Despite this hype (or because of it?), these approaches, here referred to collectively as data mining techniques, are having a major impact in business, science, and society.

 

A significant number of Stern's graduate students have excellent technical, analytical, and computational backgrounds; many of them are expected to use modern data-driven modeling on a daily basis. Offering an under-the-hood view of data mining complements the business and management education and helps them differentiate positively for the job market.

 

I obtained an NYU Curricular Development Challenge Grant to design and deliver a course located in the triangle between data, methods and theory, problems and applications.

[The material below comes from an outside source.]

DFT results

amorphous SiO2 with 4.1 OH per nm², reaction O-H* + Ru(cymene)(chd) → O-Ru(cymene)(chd·H)* (Ru(cymene)(chd) = (1,3-cyclohexadiene)(p-cymene)ruthenium) at a full inhibitor layer of bis(dimethylamino)dimethylsilane (bound by SiMe2(NMe2)2 + H* → SiC4H12N* + C2H7N; 2.1 per nm²), 1.45 nm² cell
functional: r2SCAN+rVV10
remark: not checked against measurements; one patch of a glass that a learned potential made; the slab has a lower form
E(adsorbed products) − E(separated reactants): 0.52 eV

Grounded in my own research and consulting, it focuses on current problems in finance such as managing risk and building and evaluating trading models.

 

This course is a thoughtful and intellectually rigorous approach addressing the following goals:

(1) to shake down the hype of these maturing data-driven methods and reveal the substance for applications in business and finance, providing a sober, even-handed approach what they various methods can and cannot do;

(2) to highlight the assumptions of different model classes, stressing the critical evaluation and comparison with established methods;

(3) to offers approaches for understanding and interpreting the results.

 

It tries to strike several balances:

(1) processes with results;

(2) questions with answers;

(3) concepts with examples;

(4) theory with skills, and

(5) the exploration of exciting new research with the rigor of the established disciplines, particularly important here, given the cutting-edge technological aspects.

 

It covers the following topics:

• Data snooping

• Data and their representation

• Bayesian learning

• Nonlinear regression (Neural networks)

• Risk and trading

Density estimation: Conditional normal and conditional non-normal

Component Analysis (Principal components an independent components)

Hidden Markov models

• Classification

• Style analysis

• Visualization

The detailed schedule for each session will be published on the web and distributed in class on January 27.

 

A course with such exploratory character needs to draw on a variety of cognitive approaches:

(1) in-class demonstrations of software and paradoxes;

(2) computer assignments;

(3) paper-and-pencil exercises,

(4) a writing assignment to synthesizes the approaches on risk,

(5) the possibility to participate in group projects in conjunction with a major Wall Street firms,

(6) presentation by Wall Street practitioners giving their perspective on data mining in finance, and

(7) a full-day workshop on a Saturday (April 10) that takes interested students through the process of building a prediction based state-of-the art portfolio management system. This full-day workshop is given jointly with Georg Zimmermann, directing the research and development group on data mining for finance at Siemens in Munich.

 

There is no textbook for this course yet. All material is published on the course website, http://www.stern.nyu.edu/~aweigend/Teaching/DMF/S99. I intend to expand the class notes to a book to be published by MIT Press.

 

I would like to thank Ed Melnick, Steve Figlewski, Vasant Dhar (who teaches a more gentle and less technical course Knowledge Systems in Organizations) and Sridar Shesdadri for their encouragement and help in integrating this course into the Stern curriculum.